As it stands, some residents in Washington County may not be able to afford burying their horses or other small livestock after an animal dies.

Constituents have brought up the issue with County Commissioner Wesley Griffin, who in turn mentioned it to his colleagues during the Board of County Commissioners (BOCC) meeting on Dec. 14 to ask if the county could offer such services.

Such county assistance could be done by giving county workers three hours or so of overtime to dispose of the animal, Griffin said.

No official decision was made at the Dec. 14 meeting. The topic is expected to be discussed further during a BOCC workshop on Jan. 11 at 9 a.m. 

“I talked to some other surrounding counties and they offer the same thing,” Griffin said. “I just thought it’d be something I’d run across to y’all and get your thoughts on it to help the people out.”

Commissioner Tray Hawkins said there is “definitely a lot of work to making sure” the county doesn’t incur legal liability from offering the help, such as if a water line or tank is struck while burying an animal.

“I do understand where you’re coming from, Mr. Griffin, and it is a noble cause,” Hawkins said. “I’d definitely love to have the public works opinion, along with legal opinion, before we even sit down and have a discussion about this.” 

Commissioner Alan T. Bush said the county used to bury livestock for residents “years ago.”

“There’s more to it than just sending somebody out to bury a horse. There’s issues as far as the employees go and what you’re subjecting them to, depending on how bad off the animal is when you’re out there,” Bush said. “I just know this because, even with DOT (Florida Department of Transportation)–with animals on the side of the road–we ran into quite a bit of problems over the years with that.”

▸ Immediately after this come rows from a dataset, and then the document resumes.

formula  space group  method  hole effective mass mh* [m0]
N14H18Cl4  P21/c  ML-r²SCAN+rVV10  7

## SmCo2Ca [Pmma], Co and Ca on each other's sites, charge: 0
ML-DFT-r2SCAN results
energy to exchange two nearby atoms: 2.62 eV

## Y3Pt4Ge13 [R3c], Y and Ge on each other's sites, charge: 0
ML-DFT-r2SCAN results
energy to exchange two nearby atoms: 2.10 eV

## PdS [P4/mmm], Pd and S on each other's sites, charge: 0
ML-DFT-r2SCAN results
energy to exchange two nearby atoms: 3.35 eV

## CaNiO3 [Pnma], Ca and Ni on each other's sites, charge: 0
ML-r2SCAN+U results
energy to exchange two nearby atoms: 3.34 eV

## LiSmTe2 [R-3m], Li and Sm on each other's sites, charge: 0
ML-r2SCAN+rVV10 results
energy to exchange two nearby atoms: 0.95 eV

## SrCa8Hf6AlGa2 [P-4m2], Ga and Hf on each other's sites, charge: 0
ML-DFT-r2SCAN results
energy to exchange two nearby atoms: 0.67 eV

## InZr3N4 [Pm-3m], In and N on each other's sites, charge: 0
ML-DFT-r2SCAN results
energy to exchange two nearby atoms: 5.26 eV

## La11O15N [P1], N and O on each other's sites, charge: 0
ML-DFT-r2SCAN results
energy to exchange two nearby atoms: 0.26 eV

## luzonite-type InGa3As4, Ga and In on each other's sites, charge: 0
ML-r2SCAN+rVV10 results
energy to exchange two nearby atoms: -0.15 eV

## Ni8AlAs2 [Immm], Al and Ni on each other's sites, charge: 0
ML-DFT-r2SCAN results
energy to exchange two nearby atoms: 0.92 eV

## Ga4HfO8 [C2/m], Ga and Hf on each other's sites, charge: 0
ML-DFT-r2SCAN results
energy to exchange two nearby atoms: 0.73 eV

## AlInP2 [P321], In and Al on each other's sites, charge: 0
ML-r2SCAN+rVV10 results
energy to exchange two nearby atoms: -0.02 eV

## Cd2MnNpO6 [R-3], Np and Cd on each other's sites, charge: 0
ML-DFT-r2SCAN results
energy to exchange two nearby atoms: 1.05 eV

## Sr7Ge2NbN9 [C2/m], Ge and Nb on each other's sites, charge: 0
ML-DFT-r2SCAN results
energy to exchange two nearby atoms: 1.40 eV

## AlGa14BAs16 [F-43m], Al and Ga on each other's sites, charge: 0
ML-r2SCAN+rVV10 results
energy to exchange two nearby atoms: -0.14 eV

## Ti3MoPd2 [Cmmm], Pd and Mo on each other's sites, charge: 0
ML-DFT-r2SCAN results
energy to exchange two nearby atoms: 0.16 eV

## ZnMgTe2 [P-4m2], Mg and Zn on each other's sites, charge: 0
ML-r2SCAN+rVV10 results
energy to exchange two nearby atoms: -0.06 eV

## La3SbO7 [Cmcm], La and Sb on each other's sites, charge: 0
ML-DFT-r2SCAN results
energy to exchange two nearby atoms: 2.71 eV

## TaPaO5 [P21/c], Ta and Pa on each other's sites, charge: 0
ML-DFT-r2SCAN results
energy to exchange two nearby atoms: 1.09 eV

## Y3Ag3O8 [Immm], Ag and O on each other's sites, charge: 0
ML-DFT-r2SCAN results
energy to exchange two nearby atoms: 2.99 eV

## SrCaSn2Ge2 [P63/mmc], Sn and Ge on each other's sites, charge: 0
ML-DFT-r2SCAN results
energy to exchange two nearby atoms: 0.27 eV

## Sr3GdMnO6 [R-3c], Gd and Mn on each other's sites, charge: 0
ML-r2SCAN+U results
energy to exchange two nearby atoms: 1.85 eV

## Ti4WSi7 [P-1], W and Si on each other's sites, charge: 0
ML-DFT-r2SCAN results
energy to exchange two nearby atoms: 3.06 eV

## Mg2Pd6B [Fm-3m], Mg and Pd on each other's sites, charge: 0
ML-DFT-r2SCAN results
energy to exchange two nearby atoms: 1.81 eV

CuPd(110) on Sr-ended SrHfO3(101) (orthorhombic perovskite structure)
functional: ML-r2SCAN+rVV10
remark: this method failed a lab check
work of separation (WoS): 1.16 J/m2

Ta(110) on ZnO(11−20) (wurtzite structure)
functional: ML-r2SCAN+rVV10
remark: this method failed a lab check
work of separation (WoS): 2.84 J/m2

Co(0001) deposited on OsB₂(110)
functional: ML-r2SCAN+rVV10
remark: this method failed a lab check
work of separation (WoS): 4.24 J/m2

Ru(0001) deposited on B₂O₃(011̄1)
functional: ML-r2SCAN+rVV10
remark: this method failed a lab check
work of separation (WoS): 0.62 J/m2

Cr(110) deposited on Al-terminated Ti₂AlN(0001)
functional: ML-r2SCAN+rVV10
remark: this method failed a lab check
work of separation (WoS): 3.65 J/m2

Sn(100) deposited on TiC(001)
functional: ML-r2SCAN+rVV10
remark: this method failed a lab check
work of separation (WoS): 1.33 J/m2

Pb(111) on Li2O(111) (antifluorite structure)
functional: ML-r2SCAN+rVV10
remark: this method failed a lab check
work of separation (WoS): 0.36 J/m2

CoAl(110) deposited on Sn-terminated Ti₂SnC(0001)
functional: ML-r2SCAN+rVV10
remark: this method failed a lab check
work of separation (WoS): 2.68 J/m2

Na(110) deposited on ZnO(101̄0)
functional: ML-r2SCAN+rVV10
remark: this method failed a lab check
work of separation (WoS): 1.04 J/m2

Li(110) deposited on LaScO₃(100)
functional: ML-r2SCAN+rVV10
remark: this method failed a lab check
work of separation (WoS): 1.22 J/m2

Rh(111) deposited on RuSi(110)
functional: ML-r2SCAN+rVV10
remark: this method failed a lab check
work of separation (WoS): 4.65 J/m2

Al3Sc(111) on In2O3(0001) (corundum structure)
functional: ML-r2SCAN+rVV10
remark: this method failed a lab check
work of separation (WoS): 1.70 J/m2

Ca(001) deposited on 4H-structured SiC(112̄0)
functional: ML-r2SCAN+rVV10
remark: this method failed a lab check
work of separation (WoS): 2.13 J/m2

Au(111) on RuO2(100) (rutile structure)
functional: ML-r2SCAN+rVV10
remark: this method failed a lab check
work of separation (WoS): 0.99 J/m2

CuAu(101) deposited on ScB₂(101̄1)
functional: ML-r2SCAN+rVV10
remark: this method failed a lab check
work of separation (WoS): 2.78 J/m2

Ga(010) deposited on CaO(001)
functional: ML-r2SCAN+rVV10
remark: this method failed a lab check
work of separation (WoS): 0.66 J/m2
In₂ZrBr₂Cl₄ (C2/m) / ML-HSE06 / predicted VBM–CBM gap 3.29 eV
Mg₃Al₃In₃Se₄O₈ (Pnnm) / ML-HSE06+D3 / predicted VBM–CBM gap 2.42 eV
Approximate values from a learned model for materials that may not exist (not simulated directly)

cubic gallium aluminum antimonide Ga₇AlSb₈ [F4̄3m], interstitial H atom by an ML model of the study of a defect (r2SCAN+rVV10, against HSE06's band edges) (remark: further charges may be stable) → ΔHf of the defect at EF = E_VBM + Eg/2 in its most favorable growth limit 1.93 eV
cubic Mg₅FeRu₆ intermetallic [Fm3̄m] by ML-DFT (r2SCAN) → modulus of rigidity (G) 68 GPa
orthorhombic zirconium tin oxide Zr₂SnO₅ [Pmmn], (012) face, from the bulk band edges by ML-DFT (r2SCAN) → ionization energy 5.51 eV
cubic TiN (100)/orthorhombic CaZrO₃ (100) stack by ML-r2SCAN+rVV10 with HSE06 band edges (remark: this method failed a lab check) → barrier height ΦBn 1.07 eV
P42/mnm MoO2(100) on Pm-3m TlBr(110) by ML-r2SCAN+rVV10 with HSE06 band edges (remark: this method failed a lab check) → barrier height ΦBn 1.26 eV
a-Bi₀.₇₂Pb₀.₂Ti₀.₀₈O₁.₄₄ by ML-r2SCAN with HSE06's shift (remark: a learned potential made the glass; this method failed a lab check) → predicted Tauc optical gap 2.98 eV
GaSb₀.₇₅As₀.₂₅/In₀.₂₅Al₀.₇₅As₀.₁₂₅P₀.₈₇₅ interface, (001) orientation, at the in-plane lattice constant of InP by ML-HSE06 + spin-orbit coupling (remark: this method failed a lab check) → CBM of In₀.₂₅Al₀.₇₅As₀.₁₂₅P₀.₈₇₅ relative to GaAs₀.₂₅Sb₀.₇₅ -0.18 eV
monoclinic O₅SbV [C2/c] by ML-r2SCAN+U → predicted electronic band gap 2.49 eV
monoclinic As₂O₇Pt₂ [C2/m] by ML-hybrid DFT (HSE06) → ion-clamped dielectric constant 4.00
HfSiO₄/crystalline Hf interface by ML-DFT (r2SCAN) (remark: a learned potential made the glass; this method failed a lab check) → eWF 3.88 eV
orthorhombic neodymium chromium boride NdCrB₄ [Pbam] by ML-DFT (r2SCAN) → ε∞ (r2SCAN) 27.8
Sn-ended CaSnO₃ (010) covered by Pt₃Sn (111) by ML-r2SCAN+rVV10 with HSE06 band edges → barrier height ΦBn 1.89 eV
Si₀.₉Er₀.₁O₁.₆₇N₀.₁₉/Ge interface by ML-r2SCAN with hybrid band edges (remark: a learned potential made the glass; this method failed a lab check; 4f levels left out) → CBM of Si₀.₉Er₀.₁O₁.₆₇N₀.₁₉ relative to Ge 4.02 eV
cubic calcium gold antimonide Ca₂AuSb [Fm3̄m], Sn on the Sb site by ML-hybrid DFT (HSE06) (remark: further charges may be stable) → (+/0) defect level above the top of the valence band 0.01 eV
monoclinic rubidium antimonide RbSb₂ [C2/m] by ML-r2SCAN+rVV10 → electron band mass 0.28 m0
hexagonal zinc(II) oxide (ZnO) [P6₃mc], interstitial H atom by ML-r2SCAN with HSE06 band edges (remark: further charges may be stable) → (+/0) defect level above the top of the valence band 2.47 eV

Machine-learning estimates for real and hypothetical materials (not simulated directly)

[ML-r²SCAN] As1 B2 Pd8 (C2/m, no. 12): elastic tensor component C13 = 141 GPa
[ML-r²SCAN] Ti4Ir2As (Cmcm): 400–700 nm absorption cross section per volume of a sphere in water in the small-particle limit = 11.2 μm²/μm³
[ML-r²SCAN] In6 Mg4 Pt5 (R3m, no. 160): ρ0 × λ = 14.1 ×10⁻¹⁶ Ω m²
[ML-r²SCAN] Hf3InC2 MAX phase: electrical resistivity times electron mean free path (ρ·λ) for transport along the best axis = 17.2 ×10⁻¹⁶ Ω m²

Task: estimate the ML model of a dielectric-dependent hybrid with spin–orbit coupling result for the Ba₀.₅Sr₀.₅Sn₀.₂₅Ge₀.₇₅O₃/SrHfO₃ heterojunction, coherently strained to (001)-oriented SrTiO₃ (remark: this method failed a lab check).
Answer: electron barrier from the first layer into the second 3.82 eV

Q: What does ML-r2SCAN give for AcScO₃ (C2/c, #15) (at 300 K)?
A: The isotopically pure lattice thermal conductivity is 2.76 W/(m K).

Predictions of a model fitted to DFT for real and hypothetical materials:

compound	symmetry	theory	optical dielectric constant
Cu₂Sn₂SbP₃	C2, monoclinic	ML-r2SCAN and r2SCAN+rVV10	16.8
Predictions of a model fitted to DFT for known or invented materials:

crystal, space group, method, refractive index perpendicular to the c axis at 589 nm
Bi2SrNiO6, R-3, ML-r2SCAN shifted to the HSE06 gap, 2.65
PuFr2O4, I4/mmm, ML-r2SCAN shifted to the HSE06 gap, 2.10
WLiSbO6, P-4, ML-r2SCAN shifted to the HSE06 gap, 2.15
CdI, P-3m1, ML-r2SCAN shifted to the HSE06 gap + SOC, 2.52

{"formula": "Ti4CuC2Sb", "sg": "R-3m", "xc": "ML-r2SCAN meta-GGA", "transverse acoustic velocity [km/s]": 3.4}
{"formula": "CuNi4BiS6", "sg": "R3m", "xc": "ML-r2SCAN meta-GGA", "formation enthalpy with spin-orbit coupling [eV atom⁻¹]": -0.4}
{"formula": "Al1 Pd4 Zn2", "sg": "Immm", "xc": "ML-r2SCAN meta-GGA", "ρ × λ (worst axis) [×10⁻¹⁶ Ω m²]": 16}
{"formula": "Ba2 C6 N6 O6 Ra1", "sg": "R-3", "case": "absolute temperature 300 K", "xc": "ML-r2SCAN meta-GGA", "coherence contribution to lattice thermal conductivity in percent": 13}
{"formula": "C3 Se4 Te2", "sg": "C2/m", "xc": "ML-r2SCAN meta-GGA", "stiffness matrix element C13 [GPa]": 8}
{"formula": "Be2 Pt1", "sg": "I4/mmm", "xc": "ML-r2SCAN meta-GGA", "total magnetic moment per atom [Bohr magnetons per atom]": 0.00}
{"formula": "Cu2 Ga5 Rh3 Ti3", "sg": "P-6", "xc": "ML-r2SCAN meta-GGA", "maximum plasma frequency [eV]": 2.8}
{"formula": "Ti7Ag", "sg": "P4/mmm", "xc": "ML-r2SCAN meta-GGA", "Debye temperature [K]": 360}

{"formula": "cubic germanium(110)/rhombohedral rhodium trifluoride (10-14), fit 3", "xc": "ML-r²SCAN+rVV10", "remark": "this method failed a lab check", "work per unit area to separate the interface into two free surfaces [J/m²]": 2.7}
{"formula": "amorphous N60Hf21Pb19 oxide", "xc": "ML-r²SCAN", "remark": "a learned potential made the glass", "DC dielectric constant": 12}
{"formula": "Cs5Th2Np3Sc10O30", "sg": "P1", "xc": "ML-r²SCAN", "r2SCAN-calculated ε_inf": 4.0}
{"formula": "amorphous C81H19 at 3.434 g/cm³", "xc": "ML-r²SCAN+rVV10", "remark": "a learned potential made the glass", "elastic modulus (E) [GPa]": 723}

# Predictions of a model fitted to DFT for known or invented materials (not calculations)

Crystal, Space group, Theory, Remark, Result
NdScGa, "P4/nmm, no. 129", ML-DFT (r2SCAN), -, bulk modulus B0 59 GPa
CuAl/AlN(101̄0) metal-semiconductor junction, -, ML-r2SCAN with HSE06 band edges, this method failed a lab check, Ec − EF at the interface 2.6 eV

Crystal, Space group, Case, Functional, Remark, Result
WSi2Se2S4, "P3m1, No. 156", sulfur vacancy, ML-HSE06, further charges may be stable, transition level above valence band (0/-1) 1.19 eV
IrSi deposited on GaN(10-10), -, -, ML-r2SCAN with HSE06 band edges, this method failed a lab check, electron barrier 0.86 eV
"In0.625Ga0.375As0.5625P0.4375–Al0.8125Ga0.1875As0.625Sb0.375 heterointerface, coherently strained to (001)-oriented GaAs", -, -, ML-HSE06 with spin–orbit coupling, this method failed a lab check, electron barrier from the first layer into the second 0.41 eV
glassy Zn25Se40S35, -, -, ML-r²SCAN, a learned potential made the glass, static dielectric constant 9.8
LaYAs2, R-3m, -, ML-r2SCAN+rVV10, -, formation energy -1.83 eV/atom
fcc Au, -, dilute Nb impurity, ML-r²SCAN, -, heat of solution from its element 0.14 eV
Si2Pd3Al, "P63/mmc, No. 194", -, ML-r²SCAN, -, plasma frequency 5.47 eV
Bi impurity in Cu at T = 900 K, -, -, ML-r²SCAN, -, free energy of segregation to grain boundaries -1.00 eV
SrCo2Si2 (101), "I4/mmm, No. 139", -, ML-RPBE, -, adsorption energy of CH3 by RPBE 0.43 eV
amorphous Sb62P38 oxide, -, -, ML-r²SCAN, a learned potential made the glass, static dielectric constant 12.8
NbN on InP(110), -, -, ML-r2SCAN with HSE06 band edges, this method failed a lab check, electron barrier 0.34 eV
CdP2, "P43212, No. 96", zinc substituting for phosphorus, "an ML model of the study of a defect (r2SCAN, against HSE06's band edges)", further charges may be stable, "defect's formation energy in mid-gap, under the growth that favours it 2.02 eV"
film of tetragonal BaTiO3(110) on rhombohedral RbNdSe2(10-11), -, -, ML-r2SCAN+rVV10 with HSE06 band edges, 4f levels left out, valence offset (film less substrate) -1.86 eV
"P-3m1 SrMg2N2(0001) on P63/mmc InSe(0001), fit 2", -, -, ML-r2SCAN+rVV10, this method failed a lab check, work of separation 0.42 J/m²
In2SeS2, "P-3m1, No. 164", "neutral sulfur vacancy, under sulfur-rich conditions", ML-r2SCAN+rVV10, -, formation energy 2.00 eV
Ba2LuO3Cl, "P4/nmm, No. 129", -, ML-r²SCAN, -, hole mass 1.84 m_e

Learned estimates of DFT results for materials that may not exist (not first-principles results):

1. TaNi2(001) [I4/mmm]/KInTe2(100) [I4/mcm] interface: ML-r2SCAN+rVV10 with HSE06 band edges (remark: this method failed a lab check) Schottky barrier Φ_n 0.25 eV
2. MgB2(10-10) [P6/mmm]/CaZrO3(001) [Pnma] interface: ML-r2SCAN+rVV10 with HSE06 band edges (remark: this method failed a lab check) Schottky barrier Φ_n 1.54 eV
3. Sb2Te(0001) [P-3m1]/Al2O3(01-12) [R-3c] interface: ML-r2SCAN+rVV10 with HSE06 band edges (remark: this method failed a lab check) Schottky barrier Φ_n 4.55 eV
4. LaGa2(10-11) [P6/mmm]/SiSe2(110) [Ibam] interface: ML-r2SCAN+rVV10 with HSE06 band edges (remark: this method failed a lab check) Schottky barrier Φ_n 0.26 eV
5. I41/amd Sn(100) on P21212 As2SO6(001): ML-r2SCAN+rVV10 with HSE06 band edges (remark: this method failed a lab check) Schottky barrier Φ_n 2.02 eV
6. IrO2(100) [P42/mnm]/La2Pd2O5(110) [P42/m] interface: ML-r2SCAN+rVV10 with HSE06 band edges (remark: this method failed a lab check) Schottky barrier Φ_n 1.52 eV
7. In(101) [I4/mmm]/Ba2PbO4(001) [I4/mmm] interface: ML-r2SCAN+rVV10 with HSE06 band edges (remark: this method failed a lab check) Schottky barrier Φ_n -0.18 eV
8. HfC(100) [Fm-3m]/GeO2(101) [P42/mnm] interface: ML-r2SCAN+rVV10 with HSE06 band edges (remark: this method failed a lab check) Schottky barrier Φ_n 0.65 eV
Estimates, from a fitted model

Columns: ML-estimated band gap [electron volts]; ML-estimated shear modulus [gigapascals]; ML-estimated enthalpy of formation [eV/atom]; ML-estimated thermal conductivity [W/(cm K)]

The time of work and staffing should also be considered, Bush said.

“It was one of those things when it was decided not to do it anymore, it was–basically–this is on the owner of the animals,” Bush said. “I know it’s a burden. I’ve got cows but it’s one of those things where when you own a large animal, you’ve got responsibility. There’s more to it than just putting it out there and saying, well, we’ll come back and start burying cows and horses and all like that.”

Where livestock dies, how wet the land is, and what equipment is necessary are factors, Bush said.

“It can be involved,” Bush said. “I know at the time we did it, we were staffed at least as good as we are now and, at that time, the road superintendent was very pleased to not have to do that anymore.”